Here the whole listing must be retyped exactly, with no line omitted.

• [PROVIDED DATA]:
========================================================================
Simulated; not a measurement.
{"material": "amorphous Si₆₆Al₃₄ oxynitride with 7% N", "family": "silicate, aluminate and oxynitride glasses", "design": {"Al": 34, "Mg": 0, "Sr": 0, "La": 0, "Y": 0, "Sc": 0, "Ta": 0, "Ti": 0, "nitrogen": 7}, "nominal_atomic_percent": {"Si": 23.84, "Al": 12.28, "O": 59.4, "N": 4.47}, "method": "A learned potential (a NEP fitted to r²SCAN) cooled 16 melts of about 400 atoms from 3881 K at 7 K/ps in LAMMPS. Anions were kept from pairing in the melts, and any percentage of N in the name is of the anions. The densities and neighbours are the potential's, at 300 K, over the 16 that stayed amorphous. The mean coordination counts the anions around a cation, which lie within 2.4 Å of Al and 2.1 Å of Si, or 0.1 Å more for nitrogen. The neighbours are counted in the same way. The rest are means over small cells, which the potential quenched faster. r²SCAN in the DFT code relaxed the atoms without spin, in a cell whose volume the potential had set, and HSE06 was run on the result. A gap lies between a cell's highest filled and lowest empty levels at Γ, so tail and defect states count. The formation energy is from the elements' crystals and O₂ and N₂ molecules, with no correction. The quench is many orders of magnitude faster than any real melt's, and the glass has no hydrogen or pores, so a deposited film may be denser or lighter. This composition may crystallise, unmix or lose nitrogen when it is really melted.", "check_against_measurements": {"summary": "This method's density was compared with 56 measurements on bulk silicate, aluminate and oxynitride glasses, of which 23 were new after the potential's last refit. It was 4% low on average and 11% low at worst, in the only glass with Ta, and a change between two glasses was off by 3.7% (root mean square). Only one glass had Ti, and every one with nitrogen also had Mg, Sr, Sc, Y or La. The number density is the same quantity over the known mean mass, so it has the same errors. No deposited film was compared, and nor was any gap, formation energy or coordination number.", "properties": {"density": {"bar": "met", "least_change_taken_as_resolved": "8%"}, "number density": {"bar": "met", "least_change_taken_as_resolved": "8%"}}}, "density_g_per_cm3": {"mean": 2.445, "standard_error": 0.017}, "atoms_per_nm3": {"mean": 73.114, "standard_error": 0.495}, "mean_coordination": {"mean": 4.074, "standard_error": 0.007}, "formation_energy_ev_per_atom": {"mean": -2.793, "standard_error": 0.01}, "r2scan_gap_ev": {"mean": 4.028, "standard_error": 0.222}, "hse06_gap_ev": {"mean": 5.019, "standard_error": 0.232}, "each_glass_density_g_per_cm3": [2.38, 2.429, 2.406, 2.499, 2.555, 2.439, 2.532, 2.478, 2.556, 2.409, 2.385, 2.437, 2.395, 2.498, 2.371, 2.356], "neighbours": {"Al": {"O": {"number": 3.919, "distance_angstrom": 1.812}, "N": {"number": 0.294, "distance_angstrom": 1.872}}, "Si": {"O": {"number": 3.578, "distance_angstrom": 1.631}, "N": {"number": 0.425, "distance_angstrom": 1.728}}}, "small_cells": {"asked": 6, "relaxed": 6, "with_hse06": 6, "whose_relaxation_ended_early": 0, "with_crystalline_order": 0}, "run_times": ["a learned potential's quench at 7 K/ps in LAMMPS, 4 melts to a run, 4 runs (399 to 401 atoms): 3,294 to 3,884 s each on 4 vCPUs (AMD EPYC).", "a learned potential's quench of 6 small cells in LAMMPS (80 atoms): 211 s on 4 vCPUs (AMD EPYC).", "r²SCAN relaxation, 6 runs (78 to 80 atoms): 16 to 44 s each on 16 vCPUs (AMD EPYC, Intel Xeon).", "r²SCAN single point, 6 runs (78 to 80 atoms): 7 to 13 s each on 16 vCPUs (AMD EPYC, Intel Xeon).", "HSE06 single point, 6 runs (78 to 80 atoms): 12 to 37 s each on 16 vCPUs (AMD EPYC, Intel Xeon)."]}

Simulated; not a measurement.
{"formula": "PtSnF6", "space_group": "C2/m", "property": "electric field gradients and quadrupole couplings", "method": {"name": "r²SCAN+rVV10", "program": "dft", "known_error": "In our tests on 74 crystals, 83 quadrupole couplings of various elements lay typically 10% from the measured ones, and within 25% four times in five, though small ones can be far off."}, "notes": ["The gradients are for atoms at rest. Vzz is the tensor's principal value of largest size. A site's number counts its element's sites in the structure's order.", "Spin–orbit coupling is left out, which can move the gradients at and beside Pt and Sn. In our tests it moved some heavy elements' by next to nothing, and Bi's in Bi₂Se₃ by over half.", "The remaining notes are on the crystal's structure and ground state.", "In our tests on compounds of Rh, Ir, Pd, Pt or Au with oxygen or a halogen, the gap in r²SCAN+rVV10 was typically 30 to 50% narrower than HSE06's, which may itself be too wide.", "With spin–orbit coupling a gap in r²SCAN+rVV10 is usually too narrow, so it needn't be nearer the real one than the gap without."], "caution": "The crystal's structure or ground state is in some doubt; see the notes after the results.", "values": {"sites": {"Pt": {"Vzz_1e21_V_per_m2": null}, "Sn": {"Vzz_1e21_V_per_m2": -22.1, "asymmetry": 0.06}, "F1": {"Vzz_1e21_V_per_m2": 15.3, "asymmetry": 0.05, "Vzz_axis": "towards a neighbouring Sn"}, "F2": {"Vzz_1e21_V_per_m2": 17.5, "asymmetry": 0.38, "Vzz_axis": "at 16° to its shortest bond (to Pt)"}}}, "structure": {"cell": {"a": 8.936, "b": 5.595, "c": 4.811, "beta": 109.67}, "sites": [["Pt", "2a", 0, 0, 0], ["Sn", "2d", 0, 0.5, 0.5], ["F", "4i", 0.3107, 0, 0.595], ["F", "8j", 0.0948, 0.2462, 0.8111]], "relaxed_in": "r²SCAN+rVV10", "starting_structure": "a calculated one from the Alexandria database"}, "ground_state": {"method": "r²SCAN+rVV10", "program": "dft", "energy_above_hull_meV_per_atom": 91, "magnetic_order": "none"}, "notes_on_the_results": {"notes": ["In 10²¹ V/m², Vzz comes out as −49.6 (asymmetry 0.02) at Pt. That isn't given as a value, since it's what is left of large parts that cancel, on which our codes have disagreed.", "By Löwdin's projections, F1's p orbital along the axis of Vzz holds 1.73 electrons, and the two across it 1.94 each on average; F2's p orbital along the axis of Vzz holds 1.71 electrons, and the two across it 1.94 each on average. These counts move charge from anions to cations, so they compare only between sites with like neighbours, and to about 0.03 electron. In our tests such counts followed large changes of a gradient, but not always those of about 10%.", "The remaining notes are on the crystal's structure and ground state.", "The crystal's relaxation moved far from the starting structure.", "The crystal's relaxation began in space group P-1 with 8 atoms in the primitive cell, and ended within 0.03 Å of the higher symmetry of space group C2/m."]}, "run_times": {"this_property": ["r²SCAN+rVV10 single point with electric field gradients (8 atoms, 378 k-points): 8 s on 16 vCPUs (AMD EPYC).", "r²SCAN+rVV10 single point (8 atoms, 378 k-points): 9 s on 16 vCPUs (AMD EPYC).", "Together these used 4.5 vCPU-minutes."]}}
========================================================================
• [EXERCISE OUTPUT]:
Simulated; not a measurement.
{"material": "amorphous Si₆₆Al₃₄ oxynitride with 7% N", "family": "silicate, aluminate and oxynitride glasses", "design": {"Al": 34, "Mg": 0, "Sr": 0, "La": 0, "Y": 0, "Sc": 0, "Ta": 0, "Ti": 0, "nitrogen": 7}, "nominal_atomic_percent": {"Si": 23.84, "Al": 12.28, "O": 59.4, "N": 4.47}, "method": "A learned potential (a NEP fitted to r²SCAN) cooled 16 melts of about 400 atoms from 3881 K at 7 K/ps in LAMMPS. Anions were kept from pairing in the melts, and any percentage of N in the name is of the anions. The densities and neighbours are the potential's, at 300 K, over the 16 that stayed amorphous. The mean coordination counts the anions around a cation, which lie within 2.4 Å of Al and 2.1 Å of Si, or 0.1 Å more for nitrogen. The neighbours are counted in the same way. The rest are means over small cells, which the potential quenched faster. r²SCAN in the DFT code relaxed the atoms without spin, in a cell whose volume the potential had set, and HSE06 was run on the result. A gap lies between a cell's highest filled and lowest empty levels at Γ, so tail and defect states count. The formation energy is from the elements' crystals and O₂ and N₂ molecules, with no correction. The quench is many orders of magnitude faster than any real melt's, and the glass has no hydrogen or pores, so a deposited film may be denser or lighter. This composition may crystallise, unmix or lose nitrogen when it is really melted.", "check_against_measurements": {"summary": "This method's density was compared with 56 measurements on bulk silicate, aluminate and oxynitride glasses, of which 23 were new after the potential's last refit. It was 4% low on average and 11% low at worst, in the only glass with Ta, and a change between two glasses was off by 3.7% (root mean square). Only one glass had Ti, and every one with nitrogen also had Mg, Sr, Sc, Y or La. The number density is the same quantity over the known mean mass, so it has the same errors. No deposited film was compared, and nor was any gap, formation energy or coordination number.", "properties": {"density": {"bar": "met", "least_change_taken_as_resolved": "8%"}, "number density": {"bar": "met", "least_change_taken_as_resolved": "8%"}}}, "density_g_per_cm3": {"mean": 2.445, "standard_error": 0.017}, "atoms_per_nm3": {"mean": 73.114, "standard_error": 0.495}, "mean_coordination": {"mean": 4.074, "standard_error": 0.007}, "formation_energy_ev_per_atom": {"mean": -2.793, "standard_error": 0.01}, "r2scan_gap_ev": {"mean": 4.028, "standard_error": 0.222}, "hse06_gap_ev": {"mean": 5.019, "standard_error": 0.232}, "each_glass_density_g_per_cm3": [2.38, 2.429, 2.406, 2.499, 2.555, 2.439, 2.532, 2.478, 2.556, 2.409, 2.385, 2.437, 2.395, 2.498, 2.371, 2.356], "neighbours": {"Al": {"O": {"number": 3.919, "distance_angstrom": 1.812}, "N": {"number": 0.294, "distance_angstrom": 1.872}}, "Si": {"O": {"number": 3.578, "distance_angstrom": 1.631}, "N": {"number": 0.425, "distance_angstrom": 1.728}}}, "small_cells": {"asked": 6, "relaxed": 6, "with_hse06": 6, "whose_relaxation_ended_early": 0, "with_crystalline_order": 0}, "run_times": ["a learned potential's quench at 7 K/ps in LAMMPS, 4 melts to a run, 4 runs (399 to 401 atoms): 3,294 to 3,884 s each on 4 vCPUs (AMD EPYC).", "a learned potential's quench of 6 small cells in LAMMPS (80 atoms): 211 s on 4 vCPUs (AMD EPYC).", "r²SCAN relaxation, 6 runs (78 to 80 atoms): 16 to 44 s each on 16 vCPUs (AMD EPYC, Intel Xeon).", "r²SCAN single point, 6 runs (78 to 80 atoms): 7 to 13 s each on 16 vCPUs (AMD EPYC, Intel Xeon).", "HSE06 single point, 6 runs (78 to 80 atoms): 12 to 37 s each on 16 vCPUs (AMD EPYC, Intel Xeon)."]}

Simulated; not a measurement.
{"formula": "PtSnF6", "space_group": "C2/m", "property": "electric field gradients and quadrupole couplings", "method": {"name": "r²SCAN+rVV10", "program": "dft", "known_error": "In our tests on 74 crystals, 83 quadrupole couplings of various elements lay typically 10% from the measured ones, and within 25% four times in five, though small ones can be far off."}, "notes": ["The gradients are for atoms at rest. Vzz is the tensor's principal value of largest size. A site's number counts its element's sites in the structure's order.", "Spin–orbit coupling is left out, which can move the gradients at and beside Pt and Sn. In our tests it moved some heavy elements' by next to nothing, and Bi's in Bi₂Se₃ by over half.", "The remaining notes are on the crystal's structure and ground state.", "In our tests on compounds of Rh, Ir, Pd, Pt or Au with oxygen or a halogen, the gap in r²SCAN+rVV10 was typically 30 to 50% narrower than HSE06's, which may itself be too wide.", "With spin–orbit coupling a gap in r²SCAN+rVV10 is usually too narrow, so it needn't be nearer the real one than the gap without."], "caution": "The crystal's structure or ground state is in some doubt; see the notes after the results.", "values": {"sites": {"Pt": {"Vzz_1e21_V_per_m2": null}, "Sn": {"Vzz_1e21_V_per_m2": -22.1, "asymmetry": 0.06}, "F1": {"Vzz_1e21_V_per_m2": 15.3, "asymmetry": 0.05, "Vzz_axis": "towards a neighbouring Sn"}, "F2": {"Vzz_1e21_V_per_m2": 17.5, "asymmetry": 0.38, "Vzz_axis": "at 16° to its shortest bond (to Pt)"}}}, "structure": {"cell": {"a": 8.936, "b": 5.595, "c": 4.811, "beta": 109.67}, "sites": [["Pt", "2a", 0, 0, 0], ["Sn", "2d", 0, 0.5, 0.5], ["F", "4i", 0.3107, 0, 0.595], ["F", "8j", 0.0948, 0.2462, 0.8111]], "relaxed_in": "r²SCAN+rVV10", "starting_structure": "a calculated one from the Alexandria database"}, "ground_state": {"method": "r²SCAN+rVV10", "program": "dft", "energy_above_hull_meV_per_atom": 91, "magnetic_order": "none"}, "notes_on_the_results": {"notes": ["In 10²¹ V/m², Vzz comes out as −49.6 (asymmetry 0.02) at Pt. That isn't given as a value, since it's what is left of large parts that cancel, on which our codes have disagreed.", "By Löwdin's projections, F1's p orbital along the axis of Vzz holds 1.73 electrons, and the two across it 1.94 each on average; F2's p orbital along the axis of Vzz holds 1.71 electrons, and the two across it 1.94 each on average. These counts move charge from anions to cations, so they compare only between sites with like neighbours, and to about 0.03 electron. In our tests such counts followed large changes of a gradient, but not always those of about 10%.", "The remaining notes are on the crystal's structure and ground state.", "The crystal's relaxation moved far from the starting structure.", "The crystal's relaxation began in space group P-1 with 8 atoms in the primitive cell, and ended within 0.03 Å of the higher symmetry of space group C2/m."]}, "run_times": {"this_property": ["r²SCAN+rVV10 single point with electric field gradients (8 atoms, 378 k-points): 8 s on 16 vCPUs (AMD EPYC).", "r²SCAN+rVV10 single point (8 atoms, 378 k-points): 9 s on 16 vCPUs (AMD EPYC).", "Together these used 4.5 vCPU-minutes."]}}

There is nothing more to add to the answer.